What do I need to know?

To get started, not much. You will need to know about some of the terminology or concepts when performing more advanced tasks or troubleshooting but getting started couldn't be much simpler.

docker run hello-world

That's it, your first docker container. It pre-supposes you have docker installed but that's all it takes to run a container. You didn't need to know anything about installed what that app needed to run - this is the key benefit. hello-world is a simple example but imagine you have a complex application with a large number of dependencies and it is tied to a specific version of Python or Java. Then imagine you have a second app again tied to a specific, but different, version of Java or Python. Now you have to try and ensure these two (often conflicting) versions sit on the same host and play nice. In the world of containers these two versions can operate in complete isolation from one another. Bliss.

Key Terminology

There are a few terms you might find useful to understand when working with containers:

  • docker - the first, and most popular, container runtime - it sits as an abstraction layer between the kernels features such as cgroups or namespaces and running applications
  • container - a sandboxed process isolated in memory and running instance of an image
  • image - a pre-built filesystem in a format ready to be understood by a container runtime (usually docker)
  • volume - use volumes to persist data outside of the containers sandboxed filesystem
  • environment - a way of configuring the sandboxed environment your container runs in

Key Concepts

Containers are completely sandboxed environments by the Linux kernel. It may help you to think of them somewhat like a small VM however in practice this is largely false. The Linux kernel controls access to various system resources utilising control groups (cgroups). We rely on docker to translate these complex concepts into simple ones that users can understand and consume.

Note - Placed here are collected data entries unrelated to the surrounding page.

Relaxed structures from a DFT study of Mo at the Σ11 (113)[1-10] symmetric tilt grain boundary in fcc Cu

They can include metastable forms and reference structures, such as a clean host or a free molecule. Learned potentials proposed many of the starting structures, and made any amorphous part.

A bicrystal and its third vector (Cu175Mo, net moment 1.1 μB), relaxed in r2SCAN:
176
Lattice="5.0567 -8.3857 0.0001 5.0567 8.3857 0.0001 0.0003 0 24.0562" pbc="T T T"
Cu 5.703 -6.262 0
Cu 1.912 -2.071 0
Cu 4.441 -2.074 0
Cu 6.966 -2.074 0
Cu 3.175 2.122 0
Cu 5.703 2.122 0
Cu 8.232 2.122 0
Cu 4.438 6.315 0
Cu 3.176 -3.992 1.195
Cu 5.703 -3.99 1.197
Cu 1.91 0.203 1.196
Cu 4.435 0.203 1.194
Cu 6.972 0.203 1.194
Cu 9.497 0.203 1.196
Cu 3.174 4.394 1.195
Cu 5.703 4.396 1.196
Cu 4.439 -5.907 2.204
Cu 3.176 -1.715 2.204
Cu 5.703 -1.713 2.205
Cu 8.231 -1.715 2.204
Cu 1.911 2.478 2.205
Cu 4.439 2.477 2.206
Cu 6.968 2.477 2.206
Cu 5.703 6.669 2.204
Cu 4.44 -3.617 3.33
Cu 6.967 -3.617 3.33
Cu 0.647 0.575 3.327
Cu 3.175 0.573 3.331
Cu 5.703 0.574 3.317
Cu 8.232 0.573 3.331
Cu 4.437 4.766 3.328
Cu 6.97 4.766 3.328
Cu 5.703 -5.531 4.376
Cu 1.912 -1.34 4.372
Cu 4.441 -1.337 4.377
Cu 6.966 -1.337 4.378
Cu 3.172 2.855 4.377
Cu 5.703 2.857 4.375
Cu 8.235 2.855 4.377
Cu 4.438 7.046 4.372
Cu 3.178 -3.238 5.476
Cu 5.703 -3.242 5.48
Cu 1.91 0.951 5.473
Cu 4.446 0.955 5.464
Cu 6.961 0.955 5.464
Cu 9.497 0.951 5.473
Cu 3.173 5.148 5.476
Cu 5.703 5.145 5.471
Cu 4.439 -5.146 6.538
Cu 6.968 -5.146 6.538
Cu 0.647 -0.96 6.528
Cu 3.179 -0.956 6.532
Cu 5.703 -0.957 6.537
Cu 8.228 -0.956 6.532
Cu 4.44 3.238 6.532
Cu 6.967 3.238 6.532
Cu 5.703 -7.046 7.62
Cu 1.913 -2.86 7.629
Cu 4.442 -2.856 7.642
Cu 6.965 -2.856 7.642
Cu 3.185 1.333 7.616
Cu 5.703 1.33 7.631
Cu 8.222 1.333 7.616
Cu 4.437 5.526 7.629
Cu 3.17 -4.766 8.682
Cu 5.703 -4.77 8.694
Cu 1.91 -0.579 8.669
Cu 4.439 -0.574 8.69
Cu 6.967 -0.574 8.69
Cu 9.496 -0.579 8.669
Cu 3.181 3.619 8.682
Cu 5.703 3.605 8.676
Cu 4.424 -6.686 9.774
Cu 3.168 -2.468 9.81
Cu 5.703 -2.477 9.817
Cu 8.239 -2.468 9.81
Cu 1.926 1.7 9.774
Cu 4.446 1.712 9.809
Cu 6.961 1.712 9.809
Cu 5.703 5.879 9.789
Cu 4.426 -4.393 10.822
Cu 6.98 -4.393 10.822
Cu 0.647 -0.273 10.803
Cu 3.166 -0.193 10.831
Cu 5.703 -0.206 10.831
Cu 8.24 -0.193 10.831
Cu 4.449 3.993 10.823
Cu 6.958 3.993 10.823
Mo 5.704 -6.397 12.029
Cu 1.912 -2.136 12.028
Cu 4.434 -2.112 12.028
Cu 6.973 -2.112 12.028
Cu 3.219 2.1 12.028
Cu 5.704 2.067 12.028
Cu 8.188 2.1 12.028
Cu 4.438 6.249 12.028
Cu 4.427 -4.392 13.234
Cu 6.981 -4.393 13.234
Cu 3.167 -0.193 13.226
Cu 5.704 -0.206 13.226
Cu 8.241 -0.193 13.226
Cu 4.449 3.993 13.233
Cu 6.958 3.993 13.233
Cu 0.647 -0.273 13.254
Cu 3.168 -2.468 14.247
Cu 5.704 -2.477 14.24
Cu 8.239 -2.468 14.247
Cu 4.446 1.712 14.248
Cu 6.961 1.712 14.248
Cu 4.425 -6.686 14.282
Cu 1.926 1.7 14.282
Cu 5.704 5.879 14.268
Cu 3.17 -4.766 15.374
Cu 5.704 -4.77 15.363
Cu 1.911 -0.579 15.388
Cu 4.44 -0.574 15.367
Cu 6.968 -0.574 15.367
Cu 9.497 -0.579 15.388
Cu 3.181 3.619 15.374
Cu 5.704 3.606 15.38
Cu 5.704 -7.046 16.437
Cu 1.913 -2.86 16.427
Cu 4.442 -2.856 16.414
Cu 6.966 -2.856 16.414
Cu 3.185 1.333 16.441
Cu 5.704 1.33 16.426
Cu 8.223 1.333 16.441
Cu 4.438 5.526 16.428
Cu 4.439 -5.146 17.518
Cu 6.969 -5.146 17.519
Cu 0.647 -0.96 17.529
Cu 3.179 -0.956 17.524
Cu 5.704 -0.957 17.52
Cu 8.229 -0.956 17.524
Cu 4.44 3.238 17.525
Cu 6.967 3.238 17.525
Cu 3.178 -3.238 18.581
Cu 5.704 -3.241 18.577
Cu 1.91 0.951 18.584
Cu 4.446 0.955 18.592
Cu 6.962 0.955 18.592
Cu 9.498 0.951 18.584
Cu 3.173 5.148 18.581
Cu 5.704 5.145 18.586
Cu 5.704 -5.531 19.681
Cu 1.912 -1.34 19.685
Cu 4.441 -1.337 19.679
Cu 6.967 -1.337 19.679
Cu 3.172 2.855 19.679
Cu 5.704 2.857 19.682
Cu 8.235 2.855 19.679
Cu 4.439 7.046 19.685
Cu 4.441 -3.617 20.726
Cu 6.967 -3.617 20.726
Cu 0.647 0.575 20.73
Cu 3.175 0.573 20.726
Cu 5.704 0.574 20.74
Cu 8.233 0.573 20.726
Cu 4.437 4.766 20.729
Cu 6.971 4.766 20.729
Cu 4.44 -5.907 21.852
Cu 3.177 -1.715 21.853
Cu 5.704 -1.713 21.851
Cu 8.231 -1.715 21.853
Cu 1.911 2.478 21.852
Cu 4.439 2.477 21.85
Cu 6.969 2.477 21.85
Cu 5.704 6.669 21.853
Cu 3.177 -3.992 22.861
Cu 5.704 -3.99 22.86
Cu 1.911 0.203 22.861
Cu 4.436 0.203 22.863
Cu 6.972 0.203 22.863
Cu 9.497 0.203 22.861
Cu 3.174 4.394 22.861
Cu 5.704 4.396 22.861

A bicrystal and its third vector (Cu65Mo, net moment 1.6 μB), relaxed in r2SCAN:
66
Lattice="3.7926 -4.1928 -0.0002 3.7926 4.1928 -0.0002 -0.0012 0 24.175" pbc="T T T"
Cu 1.904 -2.067 0.001
Cu 4.431 -2.068 0.001
Cu 3.165 2.126 0.001
Cu 1.899 0.205 1.198
Cu 4.43 0.205 1.196
Cu 6.96 0.206 1.198
Cu 3.166 -1.712 2.21
Cu 5.694 -1.712 2.21
Cu 4.43 2.478 2.213
Cu 0.637 0.574 3.339
Cu 3.163 0.576 3.332
Cu 5.697 0.576 3.332
Cu 1.905 -1.335 4.39
Cu 4.43 -1.338 4.386
Cu 3.163 2.857 4.39
Cu 3.164 -3.237 5.489
Cu 1.903 0.956 5.489
Cu 4.43 0.951 5.472
Cu 4.43 3.236 6.545
Cu 3.169 -0.952 6.558
Cu 5.691 -0.952 6.557
Cu 4.43 -2.863 7.644
Cu 3.172 1.335 7.642
Cu 5.688 1.335 7.642
Cu 1.901 -0.579 8.703
Cu 4.43 -0.579 8.721
Cu 6.959 -0.579 8.703
Cu 3.153 -2.48 9.814
Cu 1.914 1.713 9.814
Cu 4.43 1.691 9.827
Cu 0.637 -0.254 10.847
Cu 3.148 -0.187 10.88
Cu 5.711 -0.187 10.879
Mo 4.43 -2.192 12.088
Cu 3.194 2.091 12.088
Cu 5.666 2.092 12.088
Cu 0.637 -0.254 13.33
Cu 3.148 -0.187 13.297
Cu 5.712 -0.187 13.297
Cu 4.43 1.691 14.349
Cu 3.154 -2.479 14.362
Cu 1.914 1.713 14.362
Cu 1.901 -0.579 15.473
Cu 4.43 -0.579 15.456
Cu 6.959 -0.578 15.473
Cu 4.43 -2.863 16.532
Cu 3.172 1.335 16.534
Cu 5.688 1.335 16.534
Cu 3.169 -0.952 17.619
Cu 5.691 -0.952 17.619
Cu 4.43 3.236 17.631
Cu 3.164 -3.237 18.687
Cu 1.903 0.956 18.687
Cu 4.43 0.951 18.704
Cu 1.904 -1.335 19.787
Cu 4.43 -1.338 19.79
Cu 3.163 2.857 19.786
Cu 0.637 0.574 20.837
Cu 3.163 0.576 20.845
Cu 5.697 0.576 20.845
Cu 3.166 -1.712 21.966
Cu 5.693 -1.712 21.966
Cu 4.43 2.478 21.963
Cu 1.9 0.206 22.979
Cu 4.43 0.205 22.981
Cu 6.96 0.206 22.979

A bicrystal and its third vector (Cu43Mo, net moment 0.6 μB), relaxed in r2SCAN:
{"group": "Pm", "cell": {"a": 4.379, "b": 24.178, "c": 5.057, "beta": 106.78}, "sites": [["Cu", "1a", 0.4956, 0, 0.7468], ["Cu", "1a", 0.4958, 0, 0.2461], ["Cu", "1b", 0.4823, 0.5, 0.2501], ["Cu", "2c", 0.0376, 0.45, 0.3842], ["Cu", "2c", 0.0613, 0.4484, 0.8877], ["Cu", "2c", 0.135, 0.3598, 0.6561], ["Cu", "2c", 0.138, 0.3594, 0.1588], ["Cu", "2c", 0.2272, 0.2706, 0.9297], ["Cu", "2c", 0.2273, 0.2705, 0.4301], ["Cu", "2c", 0.3193, 0.1812, 0.7026], ["Cu", "2c", 0.3198, 0.1812, 0.2031], ["Cu", "2c", 0.4104, 0.0914, 0.9753], ["Cu", "2c", 0.4108, 0.0912, 0.4756], ["Cu", "2c", 0.5872, 0.4057, 0.519], ["Cu", "2c", 0.597, 0.4047, 0.0239], ["Cu", "2c", 0.6804, 0.3158, 0.793], ["Cu", "2c", 0.6814, 0.3149, 0.2936], ["Cu", "2c", 0.7726, 0.2264, 0.5671], ["Cu", "2c", 0.7728, 0.2262, 0.0653], ["Cu", "2c", 0.864, 0.1378, 0.339], ["Cu", "2c", 0.8646, 0.1375, 0.8387], ["Cu", "2c", 0.9534, 0.0495, 0.1114], ["Cu", "2c", 0.9536, 0.0493, 0.6107], ["Mo", "1b", 0.5317, 0.5, 0.7625]]}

By default a running container has absolutely no context of the world around it. Out the box you cannot connect from the outside world to the running webservers on ports 80 and 443 below. To allow entry to the sandbox from the outside world we must explicitly allow entry using the -p flag.

docker run -d --name=letsencrypt -p 80:80 -p 443:443 linuxserver/letsencrypt

Take this concept and multiply it across all aspects of a running application. Ports, volumes (i.e. the files you want to be available inside the container from outside the container), environment variables and so on. For us as developers this allows us to isolate your system from troubleshooting as the box the container is running in (the container) is identical to the next.

Containers are an amazing way to run applications in a secure, sandboxed way.